>Well, Lenin did write the following:
>
> 'We have said that there could not have been social democratic consciousness
> among the workers.  It would have had to be brought to them from without.
> The history of all countries shows that the working class, exclusively by
> its own effort, is able to develop only trade union consciousness ... The
> theory of socialism, however. grew out ofd the philosophical, historical and
> economic theories elaborated by educated representatives of the propertied
> classes, by intellectuals.' (*Works*, vol. 5, p 375)
>
> Which rather ignores the unprecedented level of education and critical
> capacity of today's workers, and also seems to me a rather one-sided notion
> of praxis.

It's not self-evident that today's workers are more militant, better informed, more
socially aware or have a better understanding of the inner dynamics of capitalism
and of what must be done to end it, than did workers in Germany or England or Russia
in the 1900s, or in Chicago or elsehwre in the US for that matter.

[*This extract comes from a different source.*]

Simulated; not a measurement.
{"formula": "Rb2ReO4", "space_group": "C2/m", "property": "relaxed structure and formation energy", "method": {"name": "r²SCAN", "program": "dft", "known_error": "On oxides and halides in our tests, it missed measured formation enthalpies by 0.07 eV per atom and volumes by 1% on average. Its competing phases and elements may have used any of our builds. Put on one zero, their energies agreed within 0.13 meV per atom in nine of ten, but about one magnetic run in fifty ended in another state."}, "notes": ["The values with spin–orbit coupling rest on a further run, with no atom moved and the spins started along c. All the others leave it out.", "The hull is built from a list of measured and predicted phases of these elements, in the same method. Most of those were relaxed by a learned potential and then loosely by DFT, which in a few left the potential's cell as it was.", "In our tests the cohesive energies of 22 transition metals missed by 0.4 eV per atom on average, and a compound carries its elements' errors in proportion.", "A label such as Rb1 counts that element's sites, in the structure's order.", "The formation energy is relative to bcc Rb, hcp Re and O₂ molecules.", "Its gap is called direct or indirect in the zone of the magnetic cell, which is twice as large as the crystal's primitive cell and folds its bands.", "r²SCAN can choose the wrong magnetic order, or give one to a crystal that really has none."], "caution": "Some of these results are doubtful; see the notes after them.", "values": {"formation_energy_eV_per_atom": -1.925, "energy_above_hull_meV_per_atom": 23, "cohesive_energy_eV_per_atom": 4.84, "band_gap_eV": 1.14, "gap_is_direct": true, "least_direct_gap_eV": 1.14, "density_g_per_cm3": 4.9, "volume_Å3_per_atom": 20.38, "magnetic_order": "antiferromagnetic", "kind_of_order_is_decided_in_this_method": true, "net_moment_μB_per_formula_unit": 0.0, "formation_energy_with_spin_orbit_eV_per_atom": -1.916, "band_gap_with_spin_orbit_eV": 1.11, "dimensions_of_bonding": 3, "is_polar": false, "nearest_neighbours_Å": {"Re–O": 1.78, "Rb–O": 2.82}, "neighbours": {"Rb1": "8 O at 2.89 to 3.27 Å", "Rb2": "8 O at 2.82 to 3.27 Å", "Re": "4 O (3 at 1.78 and 1 at 1.79 Å) [ReO₄ tetrahedron, angles 102 to 127°]", "O1": "1 Re at 1.79 Å and 4 Rb (1 at 2.89, 1 at 2.93 and 2 at 3.27 Å)", "O2": "1 Re at 1.78 Å and 4 Rb (1 at 2.86, 1 at 2.89 and 2 at 3.27 Å)", "O3": "1 Re at 1.78 Å and 4 Rb at 2.82 to 3.22 Å"}, "shortest_distances_of_other_pairs_Å": {"Rb–Rb": 3.56, "Rb–Re": 3.6}, "lowest_mixture_of_other_formulas": [{"formula": "Rb4Re2O9", "space_group": "C2/c", "share_of_atoms": 0.612, "formation_energy_eV_per_atom": -2.002, "structure_is_by_analogy": true}, {"formula": "Rb3ReO5", "space_group": "P3_121", "share_of_atoms": 0.367, "formation_energy_eV_per_atom": -1.967, "structure_is_by_analogy": true}, {"formula": "Re", "share_of_atoms": 0.02}], "energy_above_that_mixture_meV_per_atom": 23}, "structure": {"cell": {"a": 13.171, "b": 6.303, "c": 7.742, "beta": 117.4}, "sites": [["Rb", "4i", 0.013, 0, 0.2394], ["Rb", "4i", 0.3446, 0, 0.2533], ["Re", "4i", 0.3244, 0, 0.7729], ["O", "4i", 0.1717, 0, 0.6493], ["O", "4i", 0.4176, 0, 0.6635], ["O", "8j", 0.1456, 0.2533, 0.1023]], "relaxed_in": "r²SCAN", "before_relaxation": {"source": "a calculated one, made by putting other elements into a structure from the Materials Project or the Crystallography Open Database and relaxing it with the learned potential PET-OMat", "space_group": "C2/m", "cell": {"a": 13.358, "b": 6.494, "c": 7.879, "beta": 117.52}, "sites": [["Rb", "4i", 0.0145, 0, 0.2419], ["Rb", "4i", 0.3414, 0, 0.2534], ["Re", "4i", 0.3258, 0, 0.7739], ["O", "4i", 0.1731, 0, 0.6534], ["O", "4i", 0.418, 0, 0.6638], ["O", "8j", 0.1443, 0.2559, 0.1041]]}}, "notes_on_the_results": {"notes": ["DFT reaches this structure both by itself and after a learned potential has taken the relaxation's first steps. No distortion of lower symmetry was looked for, except any that an order of spins or orbitals brings, so the crystal may be unstable against one.", "Another structure of this formula, one built by analogy with a form of Rb₂MnO₄, in space group Pnma, lies 2 meV per atom above the crystal, which counts as a tie, and has nearly the same volume.", "Where a spin is spread over several atoms, as here, the gap in r²SCAN was typically about half of HSE06's in our tests."]}, "run_times": {"relaxation_and_ground_state": ["r²SCAN single point, 7 runs (14 atoms): from 17 s (36 k-points, spin-polarised) to 39 s (48 k-points, spin-polarised, light settings) on 4 vCPUs (Intel Xeon), summing to 2.6 min.", "r²SCAN single point, 13 runs (spin-polarised): from 7 s (28 atoms, 24 k-points, light settings) to 41 s (28 atoms, 72 k-points) on 16 vCPUs, summing to 3.1 min.", "r²SCAN relaxation, 2 runs (14 atoms, spin-polarised): 13 s (36 k-points, 6 steps) and 45 s (72 k-points, 9 steps) on 16 vCPUs (Intel Xeon).", "r²SCAN single point with band energies, 3 runs (28 atoms, spin-polarised): from 16 s (12 k-points, bands at 10 k-points) to 55 s (72 k-points, bands at 58 k-points) on 16 vCPUs (Intel Xeon), summing to 1.8 min.", "r²SCAN+SOC single point with band energies (28 atoms, 12 k-points, bands at 10 k-points): 34 s on 16 vCPUs (Intel Xeon).", "Together these used 1.9 vCPU-hours."]}}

I don't think we
should be patronising. And Lenin's point is the simpel one that workers are too busy
surviving to have much chance to educate themselves in political theory. The work
has to be done by others with more time and opportunity, and they by definition are
not workers. This lesson was being thoroughly learnt by the masters of the mass
media and mass education just at the time when the left was forgetting it, which has
resulted in the dumbing down of today's workers.